Also, I think we can mostly deprecate preempt_disable, local_bh_disable
and local_irq_disable when we have percpu_lock_t, or is local_lock_t a
better name?

^ permalink raw reply	[flat|nested] 16+ messages in thread

* Re: per-cpu operation madness vs validation
  2011-07-27 12:11   ` Peter Zijlstra
  2011-07-27 13:01     ` Peter Zijlstra
@ 2011-07-27 14:16     ` Christoph Lameter
  2011-07-27 16:20       ` Peter Zijlstra
  1 sibling, 1 reply; 16+ messages in thread
From: Christoph Lameter @ 2011-07-27 14:16 UTC (permalink / raw)
  To: Peter Zijlstra
  Cc: Tejun Heo, Linus Torvalds, Thomas Gleixner, Paul E. McKenney,
	linux-kernel, Ingo Molnar, eric.dumazet

On Wed, 27 Jul 2011, Peter Zijlstra wrote:

> > On x86 these operations are rt safe by the pure fact that all these
> > operations are the same interrupt safe instruction.
>
> The number of instructions has nothing what so ever to do with things.

Of course it has. If its one instruction then that instruction is by
design atomic vs interrupts and preemption. No interrupt disable or
preemption disabling is necessary to ensure that that the RMV operation is
safe from interrupts or preemption.

> And while the individual ops might be preempt/irq/nmi safe, that doesn't
> say anything at all about the piece of code they're used in.

Sure only the individual RMV operation is safe. If there are multiple
operations then there are the usual issues.

> And doesn't solve the larger issue of multiple per-cpu variables forming
> a consistent piece of data.

That is a different issue from single atomic operations and AFAICT that
whas what we discussed here.

> Suppose there's two per-cpu variables, a and b, and we have an invariant
> that says that a-b := 5. Then the following code:
>
> preempt_disable();
> __this_cpu_inc(a);
> __this_cpu_inc(b);
> preempt_enable();
>
> is only correct when used from task context, an IRQ user can easily
> observe our invariant failing and none of your above validations will
> catch this.

Well yes these are multiple operations that have a sort of atomicity
requirement together. You want both variables to be updated together and
therefore the individual RMV operations wont do the trick. The algorithm
would have to be changed to take advantage of the this_cpu ops or you will
have to take the penalty of higher synchronization costs.

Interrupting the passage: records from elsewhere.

Simulation summary

| Crystal | Symmetry | Case | Method | Remark | Result |
|---|---|---|---|---|---|
| tetragonal Cu2SrTe2 | No. 139 | -1.2% axial strain in the [100] direction | PET-MAD-S 1.6+D3(BJ) (machine-learned potential) | - | energy relative to the unstrained cell 1.088 meV/atom; uniaxial stress, positive in tension -1.249 GPa |
| orthorhombic Al3GaSb3As | No. 25 | (100) biaxial strain, ε = -1.5% | r²SCAN | - | energy relative to the unstrained cell 4.997 meV/atom; mean in-plane stress, positive in tension -1.953 GPa |
| orthorhombic MgRb2CsBr5 | No. 71 | (100) biaxial strain, ε = -0.75% | mBEEF | - | energy relative to the unstrained cell 0.654 meV/atom; mean in-plane stress, positive in tension -0.284 GPa |
| tetragonal InCuSe2 | No. 115 | (001) biaxial strain, ε = -1.5% | PET-OMAD-S+D3(BJ) (machine-learned potential) | - | energy relative to the unstrained cell 1.819 meV/atom; mean in-plane stress, positive in tension -0.826 GPa |
| rhombohedral VInO2 | No. 166 | strained +4.5% in shear between [0001] and [1-100] | PET-OMat-S (machine-learned potential) | - | energy relative to the unstrained cell 2.731 meV/atom; shear stress 1.260 GPa |
| trigonal Zn2Au2Ba3As4 | No. 164 | +3% strain along [1-100], no Poisson relaxation | HSE | - | energy relative to the unstrained cell 8.280 meV/atom; uniaxial stress, positive in tension 2.999 GPa |
| NaCl-type MgSe | - | -4.5% strain along [111], no Poisson relaxation | GGA-PBEsol | - | energy relative to the unstrained cell 16.71 meV/atom; uniaxial stress, positive in tension -5.960 GPa |
| cubic IrNaCs2Cl6 | No. 225 | +1.6% axial strain in the [110] direction | GGA-PBEsol | - | energy relative to the unstrained cell 0.631 meV/atom; uniaxial stress, positive in tension 0.469 GPa |
| K3TaSeTe3 | R3m | +1.6% uniaxial strain along [1-100] | MACE-MPA-0 (machine-learned potential) | - | energy relative to the unstrained cell 0.340 meV/atom; uniaxial stress, positive in tension 0.184 GPa |
| rhombohedral Zn3BeS4 | No. 160 | +0.8% axial strain in the [1-100] direction | GGA-PBEsol | - | energy relative to the unstrained cell 0.362 meV/atom; uniaxial stress, positive in tension 0.808 GPa |
| cubic Ni4RhTa | No. 216 | under biaxial strain of +1.5% in the (001) plane, other dimensions fixed | SevenNet-0 (machine-learned potential) | - | energy relative to the unstrained cell 8.015 meV/atom; mean in-plane stress, positive in tension 6.786 GPa |
| tetragonal InTi3 | No. 139 | +2% axial strain in the [001] direction | MACE-MPA-0 (machine-learned potential) | - | energy relative to the unstrained cell 2.155 meV/atom; uniaxial stress, positive in tension 1.985 GPa |
| rhombohedral GePTe3 | No. 148 | (0001) biaxial strain, ε = +3% | vdW-DF3-opt2 | - | energy relative to the unstrained cell 11.70 meV/atom; mean in-plane stress, positive in tension 2.110 GPa |
| tetragonal BeSe | No. 129 | +1% axial strain in the [100] direction | rVV10 | - | energy relative to the unstrained cell 0.658 meV/atom; uniaxial stress, positive in tension 1.131 GPa |
| 2H-WTe2 | P63/mmc | -1.6% uniaxial strain along [0001] | rVV10 | - | energy relative to the unstrained cell 1.117 meV/atom; uniaxial stress, positive in tension -0.874 GPa |
| tetragonal Al4P3As | No. 121 | +1.2% axial strain in the [001] direction | DFT-LDA | - | energy relative to the unstrained cell 0.762 meV/atom; uniaxial stress, positive in tension 1.020 GPa |
| tetragonal HgCdS2 | No. 122 | (100) biaxial strain, ε = +1.5% | optB88-vdW | - | energy relative to the unstrained cell 1.230 meV/atom; mean in-plane stress, positive in tension 0.493 GPa |
| 1T-PtS2 | P-3m1 | +1.5% biaxial strain in the (10-10) plane | SevenNet-l3i5+D3(BJ) (machine-learned potential) | - | energy relative to the unstrained cell 2.793 meV/atom; mean in-plane stress, positive in tension 1.652 GPa |
| trigonal Pb2Cu2ScCa | No. 164 | (0001) biaxial strain, ε = +0.5% | r2SCAN+SOC | doubtful | energy relative to the unstrained cell 0.402 meV/atom |
| monoclinic InY5N6 | No. 10 | under biaxial strain of +2.4% in the (010) plane, other dimensions fixed | r2SCAN+D3(BJ) | - | energy relative to the unstrained cell 20.31 meV/atom; mean in-plane stress, positive in tension 9.061 GPa |
| α-As2Te3 | - | -4.5% axial strain in the [001] direction | rVV10 | - | energy relative to the unstrained cell 6.572 meV/atom; uniaxial stress, positive in tension -1.508 GPa |
| trigonal InScYN3 | No. 156 | under biaxial strain of -3% in the (0001) plane, other dimensions fixed | PET-OMAD-S (machine-learned potential) | - | energy relative to the unstrained cell 33.74 meV/atom; mean in-plane stress, positive in tension -15.23 GPa |
| tetragonal Ca4RbKCs2Sb4 | No. 107 | -1.5% strain along [100], no Poisson relaxation | MACE-MPA-0 (machine-learned potential) | - | energy relative to the unstrained cell 1.166 meV/atom; uniaxial stress, positive in tension -0.618 GPa |
| B19 TiPt | Pmma | -1% biaxial strain in the (001) plane | MACE-MPA-0 (machine-learned potential) | - | energy relative to the unstrained cell 3.096 meV/atom; mean in-plane stress, positive in tension -3.232 GPa |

With r2SCAN+SOC, we obtain for GaV2Ge [P63/mmc, No. 194] (remark: doubtful) an electronic DOS in a window of about ±0.2 eV centered on the Fermi energy of 0.835 states/eV per atom.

> Now move to -rt where the above will likely end up looking something
> like:
>
> migrate_disable();
> __this_cpu_inc(a);
> __this_cpu_inc(b);
> migrate_enable();
>
> and everybody can see the invariant failing.

Obviously. The this_cpu ops etc are not inteded to address large sections
that access per cpu data and want to make sure that others see the changes
in an atomic fashion.

> Now clearly my example is very artificial but not far fetched at all,

Sure but these issues require a different way of structuring the
algorithm. That is why I have introduced longer cmpxchg operations.

What you can do is what the slub fastpath does in order to allow updates
without caring about preemption or interrupts.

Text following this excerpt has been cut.